(256f) Adsorption Kinetics of Alkyl Polyethylene Oxide Surfactants at the Water-Oil Interface | AIChE

(256f) Adsorption Kinetics of Alkyl Polyethylene Oxide Surfactants at the Water-Oil Interface

Authors 

Lee, W. - Presenter, Carnegie Mellon University
Walker, L. M. - Presenter, Carnegie Mellon University


The adsorption kinetics of alkyl polyethylene oxide (CiEj) nonionic surfactants onto an initially clean air-water interface has been well studied over the past two decades. In principle, the adsorption of surfactant at an air-liquid interface should be very similar to that at a liquid-liquid interface. However, we have found that the diffusion, adsorption, and desorption coefficients for the air/water/surfactant system do not provide the correct scaling to describe a surfactant-mediated tipstreaming phenomenon for producing micron-scale droplets in a microfluidic device, even though the phenomenon is believed to be controlled in particular by the desorption rate of surfactant.
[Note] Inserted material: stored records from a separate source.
Relaxed crystal structures

La3SnO6 (R-3), relaxed in r2SCAN:
{"group": "R-3", "cell": {"a": 10.299, "c": 11.44}, "sites": [["La", "18f", 0.0394, 0.2662, 0.203], ["Sn", "3a", 0, 0, 0], ["Sn", "3b", 0, 0, 0.5], ["O", "18f", 0.0274, 0.1756, 0.8899], ["O", "18f", 0.0363, 0.2359, 0.4068]]}

Relaxed structures: Ge3Si

Biaxial strain was applied to Ge3Si in the (0001) plane. Positive strain is tensile. Indices refer to the conventional cell of the ordered crystal (R-3m). On the cubic axes of the simpler crystal in which Si and Ge aren't told apart, (0001) is of the type {111}. The atoms and the rest of the lattice relaxed, so that the only stress is the imposed one.

Ge3Si (R-3m), +0.5% biaxial strain in the (0001) plane, relaxed in PBE:
{"group": "R-3m", "cell": {"a": 4.037, "c": 39.254}, "sites": [["Ge", "6c", 0, 0, 0.2198], ["Ge", "6c", 0, 0, 0.2833], ["Ge", "6c", 0, 0, 0.4683], ["Si", "6c", 0, 0, 0.0301]]}

Ge3Si (R-3m), +1% biaxial strain in the (0001) plane, relaxed in PBE:
{"group": "R-3m", "cell": {"a": 4.057, "c": 39.19}, "sites": [["Ge", "6c", 0, 0, 0.2197], ["Ge", "6c", 0, 0, 0.2834], ["Ge", "6c", 0, 0, 0.4682], ["Si", "6c", 0, 0, 0.0302]]}

Ge3Si (R-3m), +1.5% biaxial strain in the (0001) plane, relaxed in PBE:
{"group": "R-3m", "cell": {"a": 4.077, "c": 39.126}, "sites": [["Ge", "6c", 0, 0, 0.2196], ["Ge", "6c", 0, 0, 0.2835], ["Ge", "6c", 0, 0, 0.4682], ["Si", "6c", 0, 0, 0.0302]]}

Ge3Si (R-3m), +1.5% biaxial strain in the (0001) plane, other dimensions held, relaxed in PBE:
{"group": "R-3m", "cell": {"a": 4.077, "c": 39.307}, "sites": [["Ge", "6c", 0, 0, 0.2197], ["Ge", "6c", 0, 0, 0.2834], ["Ge", "6c", 0, 0, 0.4682], ["Si", "6c", 0, 0, 0.0302]]}
Relaxed structures: MgZnO2

The Mg and Zn atoms of MgZnO2 were arranged in different patterns on the sites that they share. All patterns used one cell of 16 atoms with 8 of these sites, and the atoms and the lattice relaxed.

MgZnO2 (P4/mmm), relaxed in LDA (VASP):
{"group": "P4/mmm", "cell": {"a": 2.969, "c": 4.19}, "sites": [["Mg", "1b", 0, 0, 0.5], ["O", "1a", 0, 0, 0], ["O", "1d", 0.5, 0.5, 0.5], ["Zn", "1c", 0.5, 0.5, 0]]}

MgZnO2 (Imma), relaxed in LDA (VASP):
{"group": "Imma", "cell": {"a": 5.939, "b": 8.393, "c": 5.923}, "sites": [["Mg", "4a", 0, 0, 0], ["Mg", "4d", 0.25, 0.25, 0.75], ["O", "4e", 0, 0.25, 0.5035], ["O", "4e", 0, 0.25, 0.9944], ["O", "8g", 0.25, 0.0023, 0.75], ["Zn", "4b", 0, 0, 0.5], ["Zn", "4c", 0.25, 0.25, 0.25]]}

MgZnO2 (Fd-3m), relaxed in LDA (VASP):
{"group": "Fd-3m", "origin": 2, "cell": {"a": 8.387}, "sites": [["Mg", "16c", 0, 0, 0], ["O", "32e", 0.0023, 0.0023, 0.2477], ["Zn", "16d", 0, 0, 0.5]]}

Relaxed structures: AuCu

In AuCu, one Au atom in 16 was replaced by V, Cr or W. All runs used one cell of 32 atoms, in which the atoms and the lattice relaxed.

AuCu (P4/mmm), relaxed in PBEsol:
{"group": "P4/mmm", "cell": {"a": 2.841, "c": 3.518}, "sites": [["Au", "1d", 0.5, 0.5, 0.5], ["Cu", "1a", 0, 0, 0]]}

V substituting for Au in AuCu (P4/mmm), 1 in 16, spin-polarized, relaxed in PBEsol:
{"group": "I4/mmm", "cell": {"a": 7.954, "c": 14.298}, "sites": [["Au", "2a", 0, 0, 0], ["Au", "4c", 0, 0.5, 0], ["Au", "4d", 0, 0.5, 0.25], ["Au", "4e", 0, 0, 0.2499], ["Au", "8f", 0.25, 0.25, 0.25], ["Au", "8h", 0.2449, 0.2449, 0.5], ["Cu", "16n", 0, 0.247, 0.375], ["Cu", "16n", 0, 0.2485, 0.1238], ["V", "2b", 0, 0, 0.5]]}

Cr substituting for Au in AuCu (P4/mmm), 1 in 16, spin-polarized, relaxed in PBEsol:
{"group": "I4/mmm", "cell": {"a": 7.969, "c": 14.235}, "sites": [["Au", "2a", 0, 0, 0], ["Au", "4c", 0, 0.5, 0], ["Au", "4d", 0, 0.5, 0.25], ["Au", "4e", 0, 0, 0.25], ["Au", "8f", 0.25, 0.25, 0.25], ["Au", "8h", 0.2453, 0.2453, 0.5], ["Cr", "2b", 0, 0, 0.5], ["Cu", "16n", 0, 0.2476, 0.375], ["Cu", "16n", 0, 0.249, 0.1241]]}

W substituting for Au in AuCu (P4/mmm), 1 in 16, relaxed in PBEsol:
{"group": "I4/mmm", "cell": {"a": 7.945, "c": 14.374}, "sites": [["Au", "2a", 0, 0, 0], ["Au", "4c", 0, 0.5, 0], ["Au", "4d", 0, 0.5, 0.25], ["Au", "4e", 0, 0, 0.2475], ["Au", "8f", 0.25, 0.25, 0.25], ["Au", "8h", 0.2459, 0.2459, 0.5], ["Cu", "16n", 0, 0.2441, 0.3749], ["Cu", "16n", 0, 0.2488, 0.1235], ["W", "2b", 0, 0, 0.5]]}

Relaxed structures: LuFeNO

In LuFeNO, every O atom was replaced by S or Se. Each began in the structure of LuFeNO, and the atoms and the lattice relaxed within its symmetry.

LuFeNO (P4/mmm), spin-polarized, relaxed in r2SCAN (our DFT code):
{"group": "P4/mmm", "cell": {"a": 3.31, "c": 4.315}, "sites": [["Fe", "1d", 0.5, 0.5, 0.5], ["Lu", "1a", 0, 0, 0], ["N", "1c", 0.5, 0.5, 0], ["O", "1b", 0, 0, 0.5]]}

LuFeNO (P4/mmm), spin-polarized, relaxed in OFR2 (VASP):
{"group": "P4/mmm", "cell": {"a": 3.286, "c": 4.294}, "sites": [["Fe", "1d", 0.5, 0.5, 0.5], ["Lu", "1a", 0, 0, 0], ["N", "1c", 0.5, 0.5, 0], ["O", "1b", 0, 0, 0.5]]}

LuFeNO (P4/mmm), spin-polarized, relaxed in HSEsol (our DFT code):
{"group": "P4/mmm", "cell": {"a": 3.31, "c": 4.299}, "sites": [["Fe", "1d", 0.5, 0.5, 0.5], ["Lu", "1a", 0, 0, 0], ["N", "1c", 0.5, 0.5, 0], ["O", "1b", 0, 0, 0.5]]}

LuFeNO (P4/mmm), spin-polarized, relaxed in HSE06 (our DFT code):
{"group": "P4/mmm", "cell": {"a": 3.344, "c": 4.329}, "sites": [["Fe", "1d", 0.5, 0.5, 0.5], ["Lu", "1a", 0, 0, 0], ["N", "1c", 0.5, 0.5, 0], ["O", "1b", 0, 0, 0.5]]}

LuFeNS (P4/mmm), spin-polarized, not the ground state, unstable to distortion according to a learned potential, relaxed in PBEsol (our DFT code):
{"group": "P4/mmm", "cell": {"a": 3.289, "c": 5.145}, "sites": [["Fe", "1d", 0.5, 0.5, 0.5], ["Lu", "1a", 0, 0, 0], ["N", "1c", 0.5, 0.5, 0], ["S", "1b", 0, 0, 0.5]]}

LuFeNS (P4/mmm), spin-polarized, not the ground state, unstable to distortion according to a learned potential, relaxed in OFR2 (VASP):
{"group": "P4/mmm", "cell": {"a": 3.306, "c": 5.192}, "sites": [["Fe", "1d", 0.5, 0.5, 0.5], ["Lu", "1a", 0, 0, 0], ["N", "1c", 0.5, 0.5, 0], ["S", "1b", 0, 0, 0.5]]}

LuFeNSe (P4/mmm), spin-polarized, not the ground state, unstable to distortion according to a learned potential, relaxed in PBEsol (our DFT code):
{"group": "P4/mmm", "cell": {"a": 3.36, "c": 5.42}, "sites": [["Fe", "1d", 0.5, 0.5, 0.5], ["Lu", "1a", 0, 0, 0], ["N", "1c", 0.5, 0.5, 0], ["Se", "1b", 0, 0, 0.5]]}

LuFeNSe (P4/mmm), spin-polarized, not the ground state, unstable to distortion according to a learned potential, relaxed in OFR2 (VASP):
{"group": "P4/mmm", "cell": {"a": 3.376, "c": 5.464}, "sites": [["Fe", "1d", 0.5, 0.5, 0.5], ["Lu", "1a", 0, 0, 0], ["N", "1c", 0.5, 0.5, 0], ["Se", "1b", 0, 0, 0.5]]}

As a result, we have undertaken a systematic study to explore the differences between the surfactant dynamics at air-water and oil-water interfaces. In this work, we use the pendant drop method to obtain the dynamic surface tension for a homologous series of three nonionic CiE8 (i = 10, 11, and 12) surfactants adsorbed onto an initially clean water-silicone oil interface. Since density differences are small in oil-water systems, the experiments are performed at low Bond number, and we use a recently published fitting routine to extract the instantaneous interfacial tension. We compare our experimental results with the published sorption constants for the air/water system obtained using mixed diffusion-kinetic models, and find that the two systems have different rate constants. The impact of these results on complex interfacial flows will be discussed.